Okay. So this isn’t about some brand new horrible that will emerge should the set-top device market become more competitive. It’s a much more fundamental gripe that Hollywood has had with the existence of the internet and other disruptive technologies in general. For decades. And it isn’t just Hollywood — it’s all rights holders. Every time some new policy or technology comes up, they parade out these same apocalyptic tales about the death of copyright, dating back to the gramophone. Witness, if you will, some of the more recent premonitions from Hollywood when innovation hits the video marketplace:
●On VCRs: “This is more than a tidal wave. It is more than an avalanche.

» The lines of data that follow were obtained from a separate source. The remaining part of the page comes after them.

Machine-learning estimates, not calculations

Ni (111) [Fm-3m]/SrIn2O4 (100) [Pnma] by ML-predicted r2SCAN+rVV10 (remark: this method failed a lab check: work of separation) -> work of separation 2.35 J/m²
Pm-3m TiRe(110) on F-43m ZnS(110) by ML-predicted r2SCAN+rVV10 (remark: this method failed a lab check: work of separation) -> work of separation 2.61 J/m²
HfC (100) [Fm-3m]/YRh2 (100) [Fd-3m] by ML-predicted r2SCAN+rVV10 -> work of separation 2.74 J/m²
P-6m2 WC(11-20) on I4/mcm W5Si3(101) by ML-predicted r2SCAN+rVV10 -> work of separation 5.53 J/m²
WC (10-10) [P-6m2]/YGe (111) [Cmcm] by ML-predicted r2SCAN+rVV10 -> work of separation 2.9 J/m²
IrSi (010) [Pnma]/Ru2B3 (10-10) [P63/mmc] by ML-predicted r2SCAN+rVV10 -> work of separation 3.81 J/m²
WC (11-20) [P-6m2]/Er2O2Se (01-11) [P-3m1] by ML-predicted r2SCAN+rVV10 (remark: this method failed a lab check: work of separation) -> work of separation 1.61 J/m²
As (0001) [R-3m]/SiO2 (101) [P41212] by ML-predicted r2SCAN+rVV10 (remark: this method failed a lab check: work of separation) -> work of separation 1.23 J/m²
Pd (110) [Fm-3m]/BiFeO3 (11-20) [R3c] by ML-predicted r2SCAN+rVV10 (remark: this method failed a lab check: work of separation) -> work of separation 1.98 J/m²
Hf2S (10-12) [P63/mmc]/KO (010) [Cmce] by ML-predicted r2SCAN+rVV10 (remark: this method failed a lab check: work of separation) -> work of separation 1.98 J/m²
Pd7Se4 (010) [P21212]/TiSi2 (001) [Cmcm] by ML-predicted r2SCAN+rVV10 -> work of separation 2.78 J/m²
NdAlO3 (11-20) [R-3c]/Cu2SnS3 (010) [Cc] by ML-predicted r2SCAN+rVV10 -> work of separation 1.01 J/m²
Machine-learning estimates, not calculations

{"compound": "HfO2", "space_group": "P21/c", "system": "Te migration by the interstitial mechanism, monoclinic, charge +2", "method": "estimated hybrid DFT (HSE06)", "migration barrier [eV]": 2.51}
{"compound": "4H-silicon carbide", "system": "pair made of substitutional S on the C site and a Li interstitial defect", "method": "surrogate hybrid DFT (HSE06)", "binding energy (positive if they attract) (Fermi level at mid-gap) [eV]": -0.82}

Estimates for ideal, clean interfaces

1. Pm-3m FeNi3(100)/I4/mmm strontium peroxide (001) interface: surrogate r²SCAN+rVV10 (remark: this method failed a lab check: work of separation) work of separation 4.04 J/m^2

Approximate values: calculated results with some random noise added.

For reference, the approximate hybrid DFT (HSE06) complex binding energy (> 0 is attractive) for F_O^-1 + Si_Ge^0 -> (F_O–Si_Ge)^-1 for a pair made of fluorine at the oxygen position and silicon at the germanium position in α-quartz germanium dioxide (P3121) (remark: F_O–Si_Ge(-1) has rearranged away from the named sites) is -0.41 eV.
For the segregation energy from bulk Si0.75Ge0.25 for N substituting for Ge or Si at the Si/Si0.75Ge0.25(001) interface (0.83×10¹⁴ cm⁻²) (remark: another sort of site lies lower; the alloy is an ordered stand-in; a nearly equal site gives another shift), the approximate DFT (r2SCAN) value is 0.07 eV.
For As on N's site next to Sn on Ga's site in wurtzite GaN (P63mc), the approximate DFT (r2SCAN) lowest energy found relative to the nearest-neighbour configuration for defects 4.54 Å apart in charge state +1 is -0.01 eV.
If approximate DFT (r2SCAN) is used for V_Al-mediated Zr_Al diffusion in fcc aluminum (Fm-3m), the resulting activation energy of the diffusion coefficient is 2.02 eV.
We consider Ru with Na in solid solution (800 K), for which the approximate DFT (r2SCAN) grain-boundary segregation free energy ΔG_seg is about -0.89 eV.
Applied to the B6O(0001)/SiC2N4(111) interface, approximate r2SCAN+rVV10 with HSE06 band edges gives the CBO (film relative to the substrate) as about -2.30 eV.
At the approximate hybrid DFT (HSE06) level, the segregation energy relative to bulk silicon for Te substituting for Ge or Si at the Si/Si0.75Ge0.25(001) interface (1.66×10¹⁴ cm⁻²) (remark: the alloy is an ordered stand-in) is about -0.04 eV.
The approximate HSE06 with spin–orbit coupling functional places the bulk-to-site segregation energy for B for Ge in plane 2 (site 2, with 2 Ge and 2 Si as neighbours) at a contact of amorphous Ti0.62(Si,Ge)0.38 on Si0.5Ge0.5, sample 1 at -0.4 eV.
The (+4/+6) thermodynamic transition level above the valence band edge obtained with approximate PBE0 for C on O's site next to Si on Hf's site in monoclinic HfO2 (P21/c) (remark: C_O–Si_Hf(+6) has rearranged away from the named sites; C_O–Si_Hf(+6) may not be converged) is about 2.0 eV.
For a system consisting of As on N's site next to Zn on Ga's site in wurtzite GaN (P63mc) (remark: As_N–Zn_Ga can rearrange into a lower defect), the approximate hybrid DFT (HSE06) (−1/0) thermodynamic transition level above the valence band edge is about 1.34 eV.
The value we adopt for the approximate hybrid DFT (HSE06) complex binding energy (> 0 is attractive) for neutral pair from neutral constituents of a pair made of beryllium at the boron position and oxygen at the nitrogen position in cubic boron nitride (F-43m) is 7.35 eV.
Estimated by a model fitted to DFT

C49 zirconium disilicide (010)/cubic perovskite potassium magnesium hydride (100); ML-estimated r2SCAN+rVV10 (remark: this method failed a lab check: work of separation); work of interfacial separation: 0.7 J m⁻²
body-centered cubic tantalum(100)/rhombohedral barium hexafluorotitanate (11-20); ML-estimated r2SCAN+rVV10 (remark: this method failed a lab check: work of separation); work of interfacial separation: 1.18 J m⁻²
cubic carbon(111)/β-BiF3(010); ML-estimated r2SCAN+rVV10; work of interfacial separation: 0.91 J m⁻²
monoclinic Sr2Ru3O10(100)/4H silicon carbide (11-20); ML-estimated r2SCAN+rVV10 (remark: this method failed a lab check: work of separation); work of interfacial separation: 1.47 J m⁻²
TiAl3-type NbGa3(001)/MgCu2-type ZrW2(100); ML-estimated r2SCAN+rVV10; work of interfacial separation: 4.55 J m⁻²
tetragonal iron platinum (001)/cubic copper niobium sulfide (100); ML-estimated r2SCAN+rVV10 (remark: this method failed a lab check: work of separation); work of interfacial separation: 2.44 J m⁻²
P-3m1 Ta2C(01-11) on Ibam Ti6Ge5(010); ML-estimated r2SCAN+rVV10; work of interfacial separation: 3.11 J m⁻²
B2 YbIn(111)/zinc-blende boron nitride (111)B; ML-estimated r2SCAN+rVV10 (remark: this method failed a lab check: work of separation); work of interfacial separation: 2.41 J m⁻²
hexagonal molybdenum monocarbide (10-10)/stannite-type Cu2CdSnTe4(001); ML-estimated r2SCAN+rVV10 (remark: this method failed a lab check: work of separation); work of interfacial separation: 1.26 J m⁻²
face-centered cubic aluminum(110)/cubic sodium chloride (100); ML-estimated r2SCAN+rVV10 (remark: this method failed a lab check: work of separation); work of interfacial separation: 0.25 J m⁻²
tetragonal tetrapalladium sulfide (001)/orthorhombic SrGd2O4(001); ML-estimated r2SCAN+rVV10 (remark: this method failed a lab check: work of separation); work of interfacial separation: 1.47 J m⁻²
Pm-3m TbMg(100) on Fd-3m MgIn2S4(100); ML-estimated r2SCAN+rVV10 (remark: this method failed a lab check: work of separation); work of interfacial separation: 3.53 J m⁻²
Pm-3m SrHg(110) on R-3m RbHoS2(0001); ML-estimated r2SCAN+rVV10 (remark: this method failed a lab check: work of separation); work of interfacial separation: 0.29 J m⁻²
P63/mmc Ti2AlN(0001) on I4/mmm Pt2Si(101); ML-estimated r2SCAN+rVV10; work of interfacial separation: 4.39 J m⁻²
P-3m1 Ti2O(01-11) on Fd-3m Co3O4(100); ML-estimated r2SCAN+rVV10 (remark: this method failed a lab check: work of separation); work of interfacial separation: 5.34 J m⁻²
vanadium(110) on an aluminum fluoride (10−10) substrate; ML-estimated r2SCAN+rVV10 (remark: this method failed a lab check: a work of adhesion's change between two substrates); work of separation (WoS): 1.41 J m⁻²
L12-ordered CuAu3(110)/tetragonal InGaAs2(100) [zincblende (110)]; ML-estimated r2SCAN+rVV10 (remark: this method failed a lab check: work of separation); work of interfacial separation: 1.7 J m⁻²
tetragonal CuMnAs(100)/cubic TiIr3(100); ML-estimated r2SCAN+rVV10; work of interfacial separation: 4.12 J m⁻²
tetragonal pentatantalum trisilicide (110)/hexagonal neodymium(0001); ML-estimated r2SCAN+rVV10; work of interfacial separation: 3.12 J m⁻²
Pm-3m LaPb3(100) on Fm-3m NiSi2(110); ML-estimated r2SCAN+rVV10; work of interfacial separation: 1.76 J m⁻²
FeB-type titanium monoboride (101)/P-AuBr(001); ML-estimated r2SCAN+rVV10 (remark: this method failed a lab check: work of separation); work of interfacial separation: 2.62 J m⁻²
orthorhombic Cu2SnTe3(101)/cubic cesium tellurium bromide (111); ML-estimated r2SCAN+rVV10 (remark: this method failed a lab check: work of separation); work of interfacial separation: 0.26 J m⁻²
full-Heusler Co2MnGe(100)/body-centered cubic niobium(111); ML-estimated r2SCAN+rVV10; work of interfacial separation: 4.84 J m⁻²
Pm-3n V3Sb(100) on Pnma Ni2Ge(001); ML-estimated r2SCAN+rVV10; work of interfacial separation: 4.17 J m⁻²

It is here…If those aftermarkets are decimated, shrunken, collapsed because of what I am going to be explaining to you in a minute, because of the fact that the VCR is stripping those things clean!” (Jack Valenti, chief movie lobbyist, before House Judiciary Committee, 1982)
Guess what didn’t happen.
●On DVR: “It’s theft. Your contract with the network when you get the show is you’re going to watch the spots. Otherwise you couldn’t get the show on an ad-supported basis. Any time you skip a commercial or press? the button you’re actually stealing the programming.” (Jamie Kellner, CEO of Turner Broadcasting, in Cablevision interview, 2002)
Excellent fearmongering! But years later, we still have ads on television. Fancy that.
And now here we are with the set-top box. Of course, in all of those other situations, the industry ultimately adapted and ended up being able to monetize those technologies because consumers really wanted them. But that doesn’t stop the powers that be from breaking into the same hysterics again. As Hurd writes:
“Let me explain why the FCC’s proposal would spell disaster for those of us who are trying to figure out how to keep making the movies and TV shows audiences love…I’m afraid that all of us who create, market and broadcast legitimate content will be like the zombies on my show: the walking dead.”
Sunrise, sunset. Truly, never was a story of more woe than that of Hollywood and the unprecedented competitive potential of the internet.
That’s not to say there aren’t some bad actors out there. There are. But their bad activity on the web isn’t contingent upon whether or not the FCC moves forward with a policy that saves cable customers up to $15 billion in overcharges and makes it easier for subscribers to control their own experience when accessing the programming that they — again — have paid for and to which they have lawful access. And it certainly isn’t a reason to delay a process toward a legitimately competitive device market that has taken upwards of two decades to come to fruition.
But let’s get real. This isn’t really about pirating cable over the box. It’s just a rerun of the same Hollywood complaint that applies to any computer, or your Roku or Apple TV, smartphone – flatly, anything that exists today that can connect to the internet and has search functionality. Opposing a competitive set-top proposal because you’re worried the internet more generally facilitates pirating makes about as much sense as opposing a competitive automobile marketplace because bank robbers sometimes use roads to flee the scene of the crime. It’s non sequiter at its highest.
We’ve seen this from Hollywood before, in 2011 and 2012 during their support of SOPA and PIPA laws which targeted internet technology out of the same fear of piracy. The end result was online protests from millions of Americans. Thankfully, Congress pulled itself back from harmful action before it was too late.
I think it’s time to address what the industry is really afraid of going bump in the night. If the complaint you all really want to make is that you just generally, broadly oppose the concept of open devices and open internet access, and that you don’t want these innovative viewing technologies to become popular, you’re free to do so. But should you get what you want, a reversion to an incumbent-controlled video model on anachronistic, closed devices, I get the feeling you’re likely to see a whole lot more unlawful viewership, not less. And when, as the kids say, pirates are the new zombies, you’ll have no one left to point fingers at but yourselves.